Opinion
December 17, 1992
Appeal from the Supreme Court, New York County, James Leff, J.
Defendant and an unapprehended accomplice robbed the complainant near the Port Authority bus terminal. The crime was observed by an undercover Port Authority police officer, who had been following the two men, after observing that they were suspiciously eyeing passersby. Defendant was apprehended after a short chase.
Defendant failed to object to the court's charge on reasonable doubt or the presumption of innocence, and thus these claims are not preserved for appellate review, and we decline to review in the interest of justice. Were we to review, we would find that the charge as a whole properly explained the relevant legal criteria, and thus a reversal in the interest of justice would not be warranted (People v Cazeau, 154 A.D.2d 611, lv denied 75 N.Y.2d 768). Aside from the limited language now complained of, the court sufficiently explained the concepts of reasonable doubt and the presumption of innocence. As no charge was requested on the significance to be accorded evidence of flight, this claimed error is also unpreserved (People v Swinson, 176 A.D.2d 613, lv denied 79 N.Y.2d 864), and we decline to review it in the interest of justice.
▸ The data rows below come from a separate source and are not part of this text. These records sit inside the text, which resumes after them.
Computed values

pristine α-Al<sub>2</sub>O<sub>3</sub>(0001), etch step CH3F(g) → CH3 (on 1 O) + F (on 1 Al) (CH3F breaking its C-F bond), in-plane supercell area: 1.37 nm2 / transition-state theory on ωB97M-V//r2SCAN+rVV10 (remark: not checked against measurements) / log10 r (r in s⁻¹ per free site) from the gas phase at 1 Torr, 250 °C -1.4 / log10 r (r in s⁻¹ per free site) from the gas phase at 1 Torr, 600 °C 0.2 / lg(k/s⁻¹) at 25 °C, reactant already adsorbed -9.4 / lg(k/s⁻¹) at 250 °C, reactant already adsorbed 0.1 / lg(k/s⁻¹) at 600 °C, reactant already adsorbed 5.2
aqueous cleavage of the Si-O bond of Si(OSi(OH)3)2F-OSi(OH)3 (a cluster model of SiO2) by HF with H3O⁺, extra explicit H2O: 3, etchant: 1 mol/L, preassociated, mechanism: associative / ωB97M-V/C-PCM//B3LYP-D4 (remark: this method missed its lab check) / activation free energy at 25 °C (largest rise from the reactants or any earlier minimum) 77.2 kJ/mol / log10 of the Eyring rate constant per bond (s⁻¹) at 25 °C and 1 M preassociated etchant -0.7
InGaZnO<sub>4</sub> with an amorphous structure, O atom (bonded to 3 In; 3.21 Å from the defect) at an O vacancy holding one H (charge -1; as H on metal; the missing O was bonded to 3 In and 1 Zn; nearest metals Zn at 1.6 Å, In at 2.0 Å, In at 2.3 Å, In at 2.5 Å and Ga at 3.6 Å) / r2SCAN (remark: not checked against measurements; a learned potential made the glass; metals trap two of the electrons, and in HSE06 such forms are almost never as stable as charge +1; without the cell's charged background, about 0.2 eV higher per unit of positive charge; with the core hole its sign may differ) / O 1s binding energy shift without final-state effects, relative to the O average in the defect-free film -0.38 eV / change in the atom's initial-state O 1s binding energy on introducing the defect 0.04 eV
reaction of H<sub>3</sub>PO<sub>4</sub> with ZrF<sub>3</sub>–OZr(OH)<sub>3</sub> (model compound for ZrO<sub>2</sub>) that cleaves the Zr–O linkage in aqueous solution, 1 M etchant, 3 more waters treated explicitly, bond from the metal to the incoming group forms first / ωB97M-V/SMD//B3LYP-D4 (remark: this method missed its lab check; includes the metal's uptake of water; the metal may hold too few waters; forms with a further bridge, which can be much lower, were left out) / G(reactant complex) − G(separated reactants) at 25 °C -94.7 kJ/mol / Gibbs free energy change at 25 °C from the separated reactants to transition state 1 (Zr-O bond-forming step) -76.8 kJ/mol / free-energy difference at 25 °C (first intermediate, with the bond intact and a non-water entering group attached to the metal, minus separated reactants) -137.9 kJ/mol / G<sub>rel</sub> of the 2nd TS (2 H transfers, T = 25 °C, zero at isolated reactants) -92.7 kJ/mol / ΔG(separated reactants → Int2) at 25 °C, with the bond still intact and a new ligand other than water on the metal -136.6 kJ/mol / ΔG‡ for Zr-O bond formation via TS3 measured from the separated reactants at 25 °C -100.4 kJ/mol
amorphous HfO2 with 6.7 F per nm², C atom (bonded to 3 H and Si; one of 3 alike) of intact adsorbed SiMe3(NMe2), coverage 0.84 per nm² / HSE06 ΔSCF on r2SCAN+rVV10 geometries (remark: not checked against measurements; one small patch, and a learned potential made the glass; the surface is metastable, as it has a lower form) / C 1s core-level shift (CLS) from the C site with 3 H and one Si as nearest neighbors in an isolated DMATMS molecule 0.58 eV
isolated neutral Al–Ag atom pair, lowest state identified, atoms colliding head-on, vs. initial relative kinetic energy / scalar-relativistic Hartree-Fock (remark: not checked against measurements) / minimum interatomic separation R<sub>min</sub> in a collision at 1000 eV 0.525 angstrom / minimum interatomic separation R<sub>min</sub> in a collision at 3000 eV 0.3548 angstrom
SiH<sub>3</sub>CH<sub>3</sub>* on Si-terminated NbSi<sub>2</sub>(10-12) / detailed balance with unit sticking on r2SCAN+rVV10//rev-vdW-DF2 (remark: the same calculation in rev-vdW-DF2 missed its lab check on binding energies) / lg(k<sub>des</sub>/s⁻¹) at T = 200 °C 7.2 / lg(k<sub>des</sub>/s⁻¹) at T = 300 °C 8.8 / lg(k<sub>des</sub>/s⁻¹) at T = 400 °C 10.0
N at the coincidence interface of Ru(0001) with Ta-terminated WC-type TaN(0001), one solute atom per 1.01 nm², matched at 16:13 surface cells, rotated by 13.9°, TaN strained by 2.2% and 2.2% / r2SCAN (remark: not checked against measurements; an idealized interface, with no sites tried inside the TaN; the host has moments that may be an artifact; the conductor would break within itself first) / ΔE<sub>FS</sub> of an interstitial solute, bulk Ru site to TaN fracture surface (negative if bound) -4.85 eV
Dy-doped wurtzite GaN with Dy on 4.17% of cation sites, stress-free, Ga<sub>46</sub>Dy<sub>2</sub>N<sub>48</sub> SQS supercell, one configuration / r2SCAN (remark: the same calculation in HSE06 missed its lab check; 4f levels left out) / theoretical bandgap energy (counting any defect levels) 2.38 eV
interstitial O in amorphous In-Ga-Zn oxide (In:Ga:Zn = 3:2:1), at a site where it rests at charge 0 as a peroxide ion, with O bonded to Zn at 2.10 Å, In at 2.13 Å, In at 2.37 Å, and O bonded to Ga at 2.08 Å, In at 2.27 Å, In at 2.58 Å, Fermi level at the conduction band minimum, against ½O2 / HSE06 (relaxed in HSE06) (remark: a learned potential made the glass; not checked against measurements, and a related check on crystals missed; one site in one model) / formation energy at charge 0 1.01 eV / formation energy at charge -1 0.80 eV / formation energy at charge -2 -0.51 eV
RhCl(CO)2 adsorbed on Al/Rh-terminated RhAl(110) precovered with 11.9 H per nm², 1.01 nm² cell / rev-vdW-DF2 / q<sub>Bader</sub>(ads) -0.97 e / work function change upon adsorption, ΔΦ 0.39 eV / upper end of the adsorbate's harmonic vibrational spectrum 2016 cm^-1
YAG (Al<sub>5</sub>Y<sub>3</sub>O<sub>12</sub>) [Ia-3d, #230], interstitial Na (Na<sub>i</sub>) / r2SCAN (remark: this charge state isn't settled) / nearest-neighbour Na–O distance, charge state 0 1.99 angstrom
Σ19(331) STGB with a [1-10] tilt axis in bcc-W / r2SCAN (remark: not checked against measurements) / W<sub>sep</sub> 4.85 J/m2
4H-SiC, Ga-vacancy pair (GaSi–VC), hk configuration, Si(h) and C(k) sites, total magnetic moment 0 μ_B for q = +1 and 1 μ_B for q = 0 / r2SCAN (remark: this method missed its lab check) / (0/+1) level relative to the valence band maximum 1.65 eV / (0/+1) level's depth below the conduction band minimum 0.96 eV
beta-Si<sub>3</sub>N<sub>4</sub> [P6<sub>3</sub>/m, #176], H replacing N (HN), N site at Wyckoff 2c (3-fold axis), q = +2, without phonon–carrier scattering, defect density 1e20 cm⁻³, orientational average / r2SCAN + T-matrix and Boltzmann transport (remark: this method missed its lab check on dopants that give free carriers; this method makes the pure crystal's conductivity far too high; rough, as a distortion around the defect is nearly unstable) / LTC at 300 K with the defect modelled solely by its mass difference ΔM 192 W/(m K)
Nb_Mo in free-standing monolayer 2H-MoS<sub>2</sub> under 2% biaxial tensile strain / r2SCAN+rVV10 (remark: such values missed their lab check) / (0/+1) level relative to the valence band maximum -0.28 eV / (0/+1) level's depth below the conduction band minimum 1.57 eV / (+1/0) charge transition level relative to the vacuum level -6.29 eV / (−1/0) level relative to the valence band maximum 0.48 eV / (−1/0) level's depth below the conduction band minimum 0.81 eV / (0/-1) charge transition level relative to the vacuum level -5.53 eV
Si(001)-(2×1) with H on the surrounding sites and one Ga atom in the nearest non-bonded equivalent top-layer site, reaction SiH2Cl2(g) → SiH2Cl* + Cl* (dissociative adsorption) at the two atoms of one dimer (bare Si and bare Si), no H on Ga, 2.36 nm² surface cell / transition-state theory on HSE06-D3(BJ)//r2SCAN+rVV10 (remark: r2SCAN+rVV10 missed its lab check on barriers) / common logarithm of the rate constant in s⁻¹ for the adsorbed reactant to cross the barrier at 1000 °C 11.4
amorphous Ga-Zn oxide (Ga:Zn = 5:1), Ga atom (neighbours O at 1.82, 1.83, 1.86 and 1.89 Å; nearest metal Ga at 2.90 Å; 4.24 Å from the defect) at an O vacancy holding one H (charge 0; as H on metal; the missing O was bonded to 2 Ga and 1 Zn; nearest metals Ga at 1.7 Å, Ga at 1.8 Å, Zn at 2.4 Å, Ga at 2.9 Å and Ga at 3.1 Å) / r2SCAN (remark: a learned potential made the glass; this form is never the stable one in HSE06) / spin-up minus spin-down s-electron count in the atomic PAW sphere 0.001 electrons / spin-up minus spin-down p occupancy of the atom's PAW sphere 0.002 electrons / on-site d spin population (PAW sphere) 0.001 electrons
protonolysis reaction MoO<sub>2</sub>F<sub>2</sub>(g) + HCOOH(g) → MoO<sub>2</sub>(HCOO)F(g) + HF(g) / PBE0-D3(BJ)//ωB97X-D3(BJ) (remark: the same calculation in ωB97M-V missed its lab check on transition metals' reaction enthalpies) / 298 K reaction enthalpy 17.8 kJ/mol
the reaction Al(C2H5)2F* → Al(C2H5)2* + F* on Al-terminated RuAl(100) / harmonic transition-state theory on r2SCAN+rVV10//rev-vdW-DF2 (remark: the same calculation in rev-vdW-DF2 missed its lab check on barriers) / log10 of the rate constant of the forward reaction in s⁻¹ at 200 °C 0.9 / log10 of the rate constant of the forward reaction in s⁻¹ at 300 °C 3.1 / log10 of the rate constant of the forward reaction in s⁻¹ at 400 °C 4.7 / log10 of the reverse reaction rate per site in s⁻¹ at unit coverages and 300 °C 10.9 / log₁₀ of the surface reaction probability per collision from the gas phase at 300 °C 0.0
Ru(0001)/a-SiO<sub>2</sub>/Ru(0001) stack with 1.1 extra O atoms per nm², model's 18 Ru atoms bonded to nine Ru in the electrode in a stack / PBEsol on r2SCAN geometries (remark: atoms' shifts narrowly missed their lab check; one small model of the interface) / mean initial-state Ru 3d binding energy shift relative to the electrode-interior average -0.28 eV / min. initial-state Ru 3d BE shift vs. the mean BE inside the electrode -0.33 eV / upper end of the range of initial-state Ru 3d XPS shifts relative to the mean line within the electrode -0.20 eV
SiI<sub>4</sub>(ads) on TiSi<sub>2</sub>(021) (C49 structure, Si termination, a < c < b) / detailed balance with unit sticking on optB88-vdW//rev-vdW-DF2 (remark: the same calculation in rev-vdW-DF2 missed its lab check on binding energies; some starts fell apart, so it may be short-lived) / lg(k<sub>des</sub>/s⁻¹) at T = 200 °C 9.5 / lg(k<sub>des</sub>/s⁻¹) at T = 300 °C 10.8 / lg(k<sub>des</sub>/s⁻¹) at T = 400 °C 11.6
ZnTe, interstitial Ta (Ta<sub>i</sub>) / DD-RSH-CAM (remark: a lower state may be missing; this method missed its lab check) / upper limit of the stable charge-state range 2 e / minimum stable charge q<sub>min</sub> -1 e
α-cristobalite SiO2(101) with 4.9 single silanols per nm², C atom (in C4H10AlO4; bonded to H, O and 2 C) of the adsorbed product of the step O-AlMe(OiPr)* + O3 → O-Al(OiPr)(CH2-OOOH)* (earlier: AlMe2(OiPr) monomer binds at O-H and loses Me as CH4), coverage 0.61 per nm² / HSE06 ΔSCF on r2SCAN+rVV10 geometries (remark: its lab check passed, but had no case like this; the product may have lower forms) / C 1s core-level binding energy (CLBE, from the surface's pre-adsorption vacuum level, aligned to one measured peak) 291.93 eV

Computed values

formula, system, method, remark, result
InGaZnO₄ (space group R3m) doped with 3.1×10²¹ cm⁻³ Ca on 25% of the Zn sites, "crystal with Ga and Zn in separate layers, periodic array of neutral dopants, at the undoped r2SCAN lattice, no spin-orbit coupling", TASK on r2SCAN geometries, not checked against measurements, "v_doped/v_undoped (conduction band velocity, supercell folding corrected, at the filling level for one electron per dopant) 1; Bloch character of the unfolded conduction band at the filling level for one electron per dopant atom 94 %; relative Ca weight in conduction-band states at the one-electron-per-dopant filling level 0.4 %; contribution of the replaced host atom to the conduction band before doping, at the Fermi level for one electron per dopant 1.9 %"
the aqueous half-reaction [Cu(C4H5NO4)(H2O)3] + e⁻ ⇌ [Cu(C4H5NO4)(H2O)]⁻ + 2 H2O, "ligand, in any protonation state: iminodiacetate", LC-ωPBE-D3(BJ)/SMD//B3LYP-D4 with no outer waters and a literature proton hydration energy, the same calculation in ωB97M-V/SMD missed its lab check; the method's mean absolute error on like measurements is 0.44 V, E°_red (vs. SHE) -0.19 V
formation of AlH* and N(CH₃)₃* from AlH(N(CH₃)₃)* on the RuAl(100) surface terminated by Al atoms, -, rev-vdW-DF2, this method puts whole depositions too far uphill, "reaction energy relative to isolated adsorbed species, without coadsorbate interactions -0.34 eV"
surface reaction CCHCCHCHCC_ads → CCHCHCCHC_ads + C_ads over Ru(0001), -, r2SCAN+rVV10//rev-vdW-DF2, the same calculation in rev-vdW-DF2 missed its lab check, activation energy (Ea) relative to the adsorbed reactant state 1.15 eV
amorphous In-Ga-Zn oxide (In:Ga:Zn = 1:3:2), "In atom (neighbours O at 2.08, 2.09, 2.10, 2.18 and 2.31 Å; nearest metal Ga at 3.04 Å; 2.56 Å from the defect) at an O vacancy (charge +1; the missing O was bonded to 1 In, 1 Ga and 1 Zn; nearest metals Zn at 1.7 Å, Ga at 1.9 Å, In at 2.6 Å, Ga at 3.0 Å and Ga at 3.0 Å)", HSE06 on r2SCAN geometries, a learned potential made the glass; this form is never the stable one in HSE06, atomic s spin population ρs in the PAW sphere 0.002 electrons; p contribution to the atom's net spin in its projector augmented-wave (PAW) sphere 0.001 electrons; l = 2 spin population in the atom's PAW augmentation sphere 0.000 electrons
HF-mediated hydrolytic cleavage of the Si–F bond of Si(OH)₂F-F in water, "3 further explicit waters, etchant at 1 mol/L, associative path", ωB97M-V/SMD//B3LYP-D4, this method missed its lab check, "ΔG‡ at 25 °C (maximum rise in G from the reactants or any prior minimum) 57.2 kJ/mol; log10 of the pseudo-first-order Eyring rate constant per bond in s⁻¹ at 25 °C and 1 mol/L etchant 2.8; log_10 of the second-order transition-state theory rate constant per bond in M⁻¹ s⁻¹ (25 °C, dilute limit) 2.8"
O substituting for one Ti atom at a depth of 5.1 Å in Si/Ti-terminated TiSi(210), "axes b < c < a, O relaxes off the site", rev-vdW-DF2, this method missed its lab check on pure metals, "energy to replace one titanium atom with oxygen, using gaseous H₂O minus H₂ as the source and solid titanium as the sink 3.15 eV"
Hf₀.₅Zr₀.₅O₂:Ba (3.12 cat%) in the monoclinic P21/c phase with compensating V_O on 1.56% of sites, "clamped to the polar phase's (001) plane at +3% biaxial strain, in its own lowest orientation, one quasi-random Zr16Hf15BaO63 cell", r2SCAN+rVV10, -, mean Bader net atomic charge on barium 1.54 e; mean Bader net atomic charge on hafnium 2.72 e; mean Bader net atomic charge on zirconium 2.68 e; mean Bader net atomic charge on oxygen -1.35 e
bare W(110), "phenol adsorbed, 1.13 nm² cell", optB88-vdW//r2SCAN+rVV10, not checked against measurements, "molecular adsorption energy, E(surface + molecule) − E(surface) − E(molecule) -2.39 eV"
the gas-phase ion-pair formation e⁻ + RhBr(CO) → Rh(CO)⁺ + Br⁻ + e⁻, -, B2GP-PLYP-D3(BJ)//ωB97X-D3(BJ), not checked against measurements, thermochemical threshold at 0 K 7.39 eV
otherwise H-covered Si(001)-2×1, "band of the Ge-Si stretch of SiH3 bonded to Ge (mixed with the motion of the slab's own bonds; one mode per cell) at the reacting site after the step SiH4(g) → SiH3* + H* (at the two atoms of one dimer (bare Si and bare Ge)), 2.4 nm² cell", rev-vdW-DF2, the product may have lower forms, ⟨d⟩ of the stretching bonds 2.388 Å
C-type Y₂O₃, "native oxygen interstitial (Oᵢ), charge +1, spin 1/2, about C1 symmetry, nucleus: Y with 7 O at 2.18 to 2.33 Å, 2.31 Å from the atom with the most spin", r2SCAN on HSE06 geometries, the isotropic part lacks core polarization, ⁸⁹Y isotropic hyperfine coupling constant 2.58 MHz; A_dip(⁸⁹Y) (A∥ = A_iso + 2A_dip) 0.09 MHz
baddeleyite-type HfO₂, "hafnium-site aluminum (Al_Hf), charge 0, spin 1/2, about C1 symmetry, nucleus: O with 1 Al at 2.10 Å and 2 Hf at 2.29 Å, with the most spin", HSE06, "a lower, rearranged state exists", l = 1 component of the spin population in the atom's PAW sphere 0.693 electrons
the gas-phase reaction Si(OH)(OtBu)3 + H2O → Si(OH)2(OtBu)2 + tBuOH, -, transition-state theory on r2SCAN-D4//PBE0-D3(BJ), not checked against measurements; the barrier from the reactants' complex may be much higher, log10 of the pseudo-first-order rate constant in s⁻¹ at 100 Pa of co-reactant and 200 °C -10.0; log10 of the pseudo-first-order rate constant in s⁻¹ at 100 Pa of co-reactant and 300 °C -8.0; log10 of the pseudo-first-order rate constant in s⁻¹ at 100 Pa of co-reactant and 400 °C -6.6
"SiH2(NHtBu)2 adsorbed on hydroxylated anatase TiO2(001), with 4.7 terminal OH per nm²", "coverage 0.39 per nm², intact", rev-vdW-DF2//r2SCAN+rVV10, "not checked against measurements; the real surface's reconstruction is left out; at best metastable, as a reacted form is lower in r2SCAN+rVV10", adsorption energy (negative if bound) -0.80 eV
Hf-doped wurtzite GaN with Hf on 12.5% of cation sites and charge-compensating vacancies on 4.17% of cation sites, "stress-free, one quasi-random Ga40Hf6N48 cell, uniform polarization reversal through the layered hexagonal structure", PBEsol, the same calculation in r2SCAN+rVV10 missed its lab check; real films switch at far lower fields, "theoretical intrinsic coercivity from the steepest slope of the polarization-reversal path, forward 25.6 MV/cm; theoretical intrinsic coercivity from the steepest slope of the polarization-reversal path, backward 26.1 MV/cm"
wurtzite-type GaN with scandium substituted on 12.5% of the cation sites, "stress-free, one quasi-random Ga42Sc6N48 cell", PBEsol, -, a-axis lattice parameter 3.223 Å; unit-cell dimension along the c axis 5.202 Å
neutral Tc atom interacting with a neutral Rh atom in vacuum, "lowest electronic state found, relative to the separate atoms", scalar-relativistic Hartree-Fock, not checked against measurements, V(r = 0.7 Å) 937.3 eV; V(r = 0.8 Å) 544.2 eV; V(r = 0.9 Å) 318.1 eV; V(r = 1 Å) 190.1 eV; V(r = 1.1 Å) 116.0 eV; V(r = 1.2 Å) 71.35 eV
the gas-phase reaction SiI3N(C(CH3)(NCH(CH3)2))(CH(CH3)2) → CH3CH(CH3)NC(CH3)NC(CH3)CH3 + SiHI3, -, r2SCAN-D4//PBE0-D3(BJ), the same calculation in ωB97M-V missed its lab check on main-group barriers, "ΔH‡(298 K), single step 181.5 kJ/mol"
"methylated a-SiO₂ slab modeling SiOCH, bearing 2.8 Si-CH₃ groups and 1.4 OH groups per nm²", "reaction O-H* + Ru(tmm)(CO)3 → O-Ru(CO)3(tmm·H)* (Ru(tmm)(CO)3 = tricarbonyl(trimethylenemethane)ruthenium) at a full inhibitor layer of methanesulfonic acid (bound by MeSO3H + OH* → CH3SO3* + H2O; 0.7 per nm²), 1.45 nm² cell, gas at 10 Pa", transition-state theory on ωB97M-V//r2SCAN+rVV10, "not checked against measurements; one patch of a glass that a learned potential made; the product can fall back, so it assumes a further step that takes 1 s; the slab may have a lower form; with estimated vibrations", "log10 of the net turnover frequency in s⁻¹ at 150 °C, neglecting competing reactions -26.3; log10 of the net turnover frequency in s⁻¹ at 250 °C, neglecting competing reactions -22.7; log10 of the net turnover frequency in s⁻¹ at 350 °C, neglecting competing reactions -21.3"
antipolar orthorhombic Pbca ZrO₂ with a calcium cation fraction of 3.12% and a compensating oxygen-vacancy concentration of 1.56% of O sites, "clamped to the polar phase's (001) plane at +1% biaxial strain, in its own lowest orientation, one quasi-random Zr31CaO63 cell", LDA, not checked against measurements, total energy difference with respect to the Pca2_1 ferroelectric film -16.1 meV per formula unit
clean Co(0001) single-crystal surface, "ordered monolayer of the phosphonic acid C11H23O3P (R-PO(OH)2 → RPO3H* + ½ H2, R = undec-10-enyl), 4.76 molecules per nm², 1 per cell", BEEF-vdW on rev-vdW-DF2 geometries, not checked against measurements, "average reaction energy per adsorbate (uncoated surface and gas as reference, negative = favourable) -1.96 eV; substrate workfunction (WF) before SAM deposition 5.14 eV"
"CH₃Cl* -> CH₃* + Cl* on PtSi(011) with Si termination, in the b < a < c setting", -, harmonic transition-state theory on RPBE//rev-vdW-DF2, "the reactant is unbound in this method, so this means little", "log10(k1/s⁻¹), forward step, T = 200 °C 6.3; log10(k1/s⁻¹), forward step, T = 300 °C 7.4; log10(k1/s⁻¹), forward step, T = 400 °C 8.1"
Ti on W's site beside O on Se's site in free-standing monolayer 2H-WSe2, -, HSE06, -, stable defect charge q (EF = midgap) -1 e; highest thermodynamically stable charge state 0.00 e; lower end of the range of stable charges -2 e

First-principles data

Calculations on Fm-3m Li2Se(110) on I-43d Sc4C3(110) with r²SCAN+rVV10 yield a shortest distance across the interface of 2.04 Å.
Calculations on P63/mmc Cd(0001) on I-42d CuGaTe2(103) with r²SCAN+rVV10 yield a shortest distance across the interface of 2.55 Å and an interfacial dipole energy of -0.688 eV.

{"formula": "sperrylite (platinum diarsenide)", "xc": "GGA-PBEsol", "G_Hill [GPa]": 91.45, "Young's modulus E in the Hill approximation [GPa]": 229.5, "elastic stiffness c11 [GPa]": 325.0, "elastic stiffness c12 [GPa]": 71.58, "elastic stiffness c44 [GPa]": 73.35, "νH": 0.255}
{"formula": "Nb2Rh", "sg": "I4/mcm", "xc": "HSE06 hybrid DFT", "mean density of states in a window of roughly ±0.2 eV centred on EF [states/eV per atom]": 0.621}
{"formula": "GaB4As5", "sg": "Cm", "xc": "HSE06 hybrid DFT", "theoretical band gap [eV]": 1.15}
{"formula": "Li3TaO4", "sg": "C2/m", "case": "+1% biaxial strain in the (001) plane", "xc": "GGA-PBEsol", "ΔE vs. the undeformed cell [meV atom⁻¹]": 1.220, "⟨σ∥⟩ (tension positive) [GPa]": 2.060}
{"formula": "CaTl2Br4", "sg": "C2/m", "xc": "r2SCAN+rVV10", "remark": "doubtful: it relaxed to a cell whose proportions differ from the given one's by over 8%", "orientationally averaged effective hole mass (harmonic average) [m_0]": 1.108}
{"formula": "BaAs", "sg": "P-6m2", "xc": "SG4", "volume [Å^3/atom]": 34.7}
{"formula": "VRh2Ga", "sg": "P4/mmm", "xc": "optB88-vdW", "remark": "doubtful: it includes the strain energy of another functional's geometry", "formation energy from the elements [eV per atom]": -0.48}
{"formula": "Ag2HgGeSSe3", "sg": "Cm", "case": "+0.5% isotropic strain within the (001) plane", "xc": "HSE06 hybrid DFT", "theoretical Eg^dir [eV]": 0.744}
{"formula": "Ta5W", "sg": "P-3m1", "xc": "HSE06 hybrid DFT", "formation energy from the elements [eV per atom]": -0.04}
{"formula": "MgSc2HfO6", "sg": "R3", "xc": "r2SCAN+rVV10", "formation energy from the elements [eV per atom]": -3.68}
{"formula": "RbKAu2Se2", "sg": "Amm2", "xc": "HSE06 hybrid DFT", "theoretical band gap [eV]": 2.69}
{"formula": "Ga2AlBSb4", "sg": "P-42m", "xc": "GGA-PBEsol", "bulk modulus [GPa]": 61}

First-principles data

compound & space group & case & functional & remark & top zone-centre optical mode [cm-1] \\
\hline
Sn2CaK2S4 & C2/m, #12 & +1.2% isotropic strain within the (100) plane & DFT (PBEsol) & without LO-TO splitting & 311 \\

Given the incredible character of defendant's trial testimony, failure to give a charge on flight could hardly have affected the outcome of the trial.
The imposition of the statutory maximum sentence was not an abuse of discretion, and the sentence was not excessive, in view of defendant's extensive criminal history, and the fact that lenient sentences meted out to defendant on prior convictions have not deterred his criminal activities.
Concur — Milonas, J.P., Ellerin, Kupferman, Ross and Rubin, JJ.